> _WHAT TO PRODUCE_:
Write out the whole listing again so that each line matches the original.

┄┄┄┄┄┄

{"formula": "monoclinic Cs7NaTe8", "sg": "Cm, monoclinic", "xc": "evGW0@PBEsol", "calculated bandgap energy [eV]": 2.28}
{"formula": "tetragonal FeCo3Ga2", "sg": "P4/mmm, tetragonal", "case": "(101) slab, 5.4 Å thick layer", "xc": "PBEsol+SOC", "calculated bandgap energy [eV]": 0.00}
{"formula": "rhombohedral In3Al2Sb5", "sg": "R3m, rhombohedral", "xc": "r²SCAN", "calculated bandgap energy [eV]": 0.66}
{"formula": "monoclinic Sn3GeSe4", "sg": "P2/c, monoclinic", "xc": "WC", "calculated bandgap energy [eV]": 0.00}
{"formula": "tetragonal HfTaSi", "sg": "I4/mmm, tetragonal", "case": "(001) slab, 14.5 Å thick layer", "xc": "GGA-PBEsol", "calculated bandgap energy [eV]": 0.00}
{"formula": "tetragonal V2Pt3", "sg": "I4/mmm, tetragonal", "xc": "HSEsol", "calculated bandgap energy [eV]": 0.00}
{"formula": "monoclinic Sn2PtSe4S2", "sg": "C2/m, monoclinic", "xc": "HSE06+D3", "calculated bandgap energy [eV]": 1.36}
{"formula": "Nb2SbO7F", "sg": "Cmmm", "xc": "LDA", "calculated bandgap energy [eV]": 1.47}
{"formula": "InP (indium phosphide)", "case": "(100)-oriented film, approx. thickness 14 Å, N instead of the outermost P", "xc": "r²SCAN", "calculated bandgap energy [eV]": 0.48}
{"formula": "monoclinic In8Sn3", "sg": "C2/m, monoclinic", "case": "(110) slab, 8.7 Å thick layer", "xc": "HSE", "calculated bandgap energy [eV]": 0.00}
{"formula": "orthorhombic WMoS3Se", "sg": "Pmc21, orthorhombic", "xc": "HSE06+D3", "calculated bandgap energy [eV]": 1.58}
{"formula": "monoclinic BaSrAu2Sn", "sg": "C2, monoclinic", "xc": "HSE", "calculated bandgap energy [eV]": 0.00}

DFT results

Calculations on TaVC2 (space group P-3m1) with r2SCAN (remark: without LO-TO splitting) yield an ω_max(Γ) of 654 1/cm. Calculations on AuAg₂In (space group P3̄m1, #164) with PBEsol (remark: without LO-TO splitting) yield an ω_max(Γ) of 166 1/cm. With PET-OMAD-S (machine-learned potential), we obtain for hexagonal LiO (space group P63/mmc) (remark: without LO-TO splitting) an ω_max(Γ) of 815 1/cm. In experiments on it, the highest zone-centre phonon is 788 cm⁻¹ (powder, Raman). With PBEsol, we obtain for zinc-blende InSb (space group F4̄3m, #216) (at a pressure of 6 GPa) (remark: without LO-TO splitting) an ω_max(Γ) of 201 1/cm. Measurements on InSb (F-43m) at ambient pressure find a highest zone-centre phonon of 184.8 cm⁻¹. With PBEsol, we obtain for antifluorite K₂S (remark: without LO-TO splitting) an ω_max(Γ) of 168 1/cm. Calculations on CaCu₂Si₂ (space group I4/mmm, #139) with PET-OMAD-S (machine-learned potential) (remark: without LO-TO splitting) yield an ω_max(Γ) of 433 1/cm. With PET-OMat-S (machine-learned potential), we obtain for NbMoCN (space group P3m1, #156) (remark: without LO-TO splitting) an ω_max(Γ) of 584 1/cm. Calculations on SrZn2As2 (space group P-3m1) with PBEsol (remark: without LO-TO splitting) yield an ω_max(Γ) of 197 1/cm. With PBEsol, we obtain for L12 ScAl₃ (at a pressure of 10 GPa) (remark: without LO-TO splitting) an ω_max(Γ) of 388 1/cm. Calculations on cubic ZnSe (+2.4% (001) biaxial strain) with Stillinger-Weber (force field) (remark: without LO-TO splitting) yield an ω_max(Γ) of 334 1/cm. Measurements on unstrained ZnSe (zinc blende, F-43m) find a highest zone-centre phonon of 205 cm⁻¹ (powder, 300 K, Raman scattering). With PET-OMat-S (machine-learned potential), we obtain for AuAg₂Pd (space group P6̄m2, #187) (remark: without LO-TO splitting) an ω_max(Γ) of 179 1/cm. Calculations on antifluorite Li2S (space group Fm-3m) (-3% uniaxial strain along [111]) with PBEsol (remark: without LO-TO splitting) yield an ω_max(Γ) of 404 1/cm. Experiment gives unstrained Li2S (Fm-3m) a highest zone-centre phonon of 373 cm⁻¹ (powder, Raman spectroscopy). Calculations on Heusler LiPd₂Ge (space group Fm3̄m, #225) (uniaxially strained by -3% along [001]) with PET-MAD-S 1.6 (machine-learned potential) (remark: without LO-TO splitting) yield an ω_max(Γ) of 401 1/cm. With PBEsol, we obtain for TaWMoAs₃ (space group P3m1, #156) (remark: without LO-TO splitting) an ω_max(Γ) of 292 1/cm. Calculations on ullmannite (NiSbS) with PET-OMAD-S (machine-learned potential) (remark: without LO-TO splitting) yield an ω_max(Γ) of 292 1/cm. With SevenNet-0 (machine-learned potential), we obtain for HfWN₂ (space group P6̄m2, #187) (remark: without LO-TO splitting) an ω_max(Γ) of 725 1/cm.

┄┄┄┄┄┄

> _ANSWER SECTION_:
{"formula": "monoclinic Cs7NaTe8", "sg": "Cm, monoclinic", "xc": "evGW0@PBEsol", "calculated bandgap energy [eV]": 2.28}
{"formula": "tetragonal FeCo3Ga2", "sg": "P4/mmm, tetragonal", "case": "(101) slab, 5.4 Å thick layer", "xc": "PBEsol+SOC", "calculated bandgap energy [eV]": 0.00}
{"formula": "rhombohedral In3Al2Sb5", "sg": "R3m, rhombohedral", "xc": "r²SCAN", "calculated bandgap energy [eV]": 0.66}
{"formula": "monoclinic Sn3GeSe4", "sg": "P2/c, monoclinic", "xc": "WC", "calculated bandgap energy [eV]": 0.00}
{"formula": "tetragonal HfTaSi", "sg": "I4/mmm, tetragonal", "case": "(001) slab, 14.5 Å thick layer", "xc": "GGA-PBEsol", "calculated bandgap energy [eV]": 0.00}
{"formula": "tetragonal V2Pt3", "sg": "I4/mmm, tetragonal", "xc": "HSEsol", "calculated bandgap energy [eV]": 0.00}
{"formula": "monoclinic Sn2PtSe4S2", "sg": "C2/m, monoclinic", "xc": "HSE06+D3", "calculated bandgap energy [eV]": 1.36}
{"formula": "Nb2SbO7F", "sg": "Cmmm", "xc": "LDA", "calculated bandgap energy [eV]": 1.47}
{"formula": "InP (indium phosphide)", "case": "(100)-oriented film, approx. thickness 14 Å, N instead of the outermost P", "xc": "r²SCAN", "calculated bandgap energy [eV]": 0.48}
{"formula": "monoclinic In8Sn3", "sg": "C2/m, monoclinic", "case": "(110) slab, 8.7 Å thick layer", "xc": "HSE", "calculated bandgap energy [eV]": 0.00}
{"formula": "orthorhombic WMoS3Se", "sg": "Pmc21, orthorhombic", "xc": "HSE06+D3", "calculated bandgap energy [eV]": 1.58}
{"formula": "monoclinic BaSrAu2Sn", "sg": "C2, monoclinic", "xc": "HSE", "calculated bandgap energy [eV]": 0.00}

DFT results

Calculations on TaVC2 (space group P-3m1) with r2SCAN (remark: without LO-TO splitting) yield an ω_max(Γ) of 654 1/cm. Calculations on AuAg₂In (space group P3̄m1, #164) with PBEsol (remark: without LO-TO splitting) yield an ω_max(Γ) of 166 1/cm. With PET-OMAD-S (machine-learned potential), we obtain for hexagonal LiO (space group P63/mmc) (remark: without LO-TO splitting) an ω_max(Γ) of 815 1/cm. In experiments on it, the highest zone-centre phonon is 788 cm⁻¹ (powder, Raman). With PBEsol, we obtain for zinc-blende InSb (space group F4̄3m, #216) (at a pressure of 6 GPa) (remark: without LO-TO splitting) an ω_max(Γ) of 201 1/cm. Measurements on InSb (F-43m) at ambient pressure find a highest zone-centre phonon of 184.8 cm⁻¹. With PBEsol, we obtain for antifluorite K₂S (remark: without LO-TO splitting) an ω_max(Γ) of 168 1/cm. Calculations on CaCu₂Si₂ (space group I4/mmm, #139) with PET-OMAD-S (machine-learned potential) (remark: without LO-TO splitting) yield an ω_max(Γ) of 433 1/cm. With PET-OMat-S (machine-learned potential), we obtain for NbMoCN (space group P3m1, #156) (remark: without LO-TO splitting) an ω_max(Γ) of 584 1/cm. Calculations on SrZn2As2 (space group P-3m1) with PBEsol (remark: without LO-TO splitting) yield an ω_max(Γ) of 197 1/cm. With PBEsol, we obtain for L12 ScAl₃ (at a pressure of 10 GPa) (remark: without LO-TO splitting) an ω_max(Γ) of 388 1/cm. Calculations on cubic ZnSe (+2.4% (001) biaxial strain) with Stillinger-Weber (force field) (remark: without LO-TO splitting) yield an ω_max(Γ) of 334 1/cm. Measurements on unstrained ZnSe (zinc blende, F-43m) find a highest zone-centre phonon of 205 cm⁻¹ (powder, 300 K, Raman scattering). With PET-OMat-S (machine-learned potential), we obtain for AuAg₂Pd (space group P6̄m2, #187) (remark: without LO-TO splitting) an ω_max(Γ) of 179 1/cm. Calculations on antifluorite Li2S (space group Fm-3m) (-3% uniaxial strain along [111]) with PBEsol (remark: without LO-TO splitting) yield an ω_max(Γ) of 404 1/cm. Experiment gives unstrained Li2S (Fm-3m) a highest zone-centre phonon of 373 cm⁻¹ (powder, Raman spectroscopy). Calculations on Heusler LiPd₂Ge (space group Fm3̄m, #225) (uniaxially strained by -3% along [001]) with PET-MAD-S 1.6 (machine-learned potential) (remark: without LO-TO splitting) yield an ω_max(Γ) of 401 1/cm. With PBEsol, we obtain for TaWMoAs₃ (space group P3m1, #156) (remark: without LO-TO splitting) an ω_max(Γ) of 292 1/cm. Calculations on ullmannite (NiSbS) with PET-OMAD-S (machine-learned potential) (remark: without LO-TO splitting) yield an ω_max(Γ) of 292 1/cm. With SevenNet-0 (machine-learned potential), we obtain for HfWN₂ (space group P6̄m2, #187) (remark: without LO-TO splitting) an ω_max(Γ) of 725 1/cm.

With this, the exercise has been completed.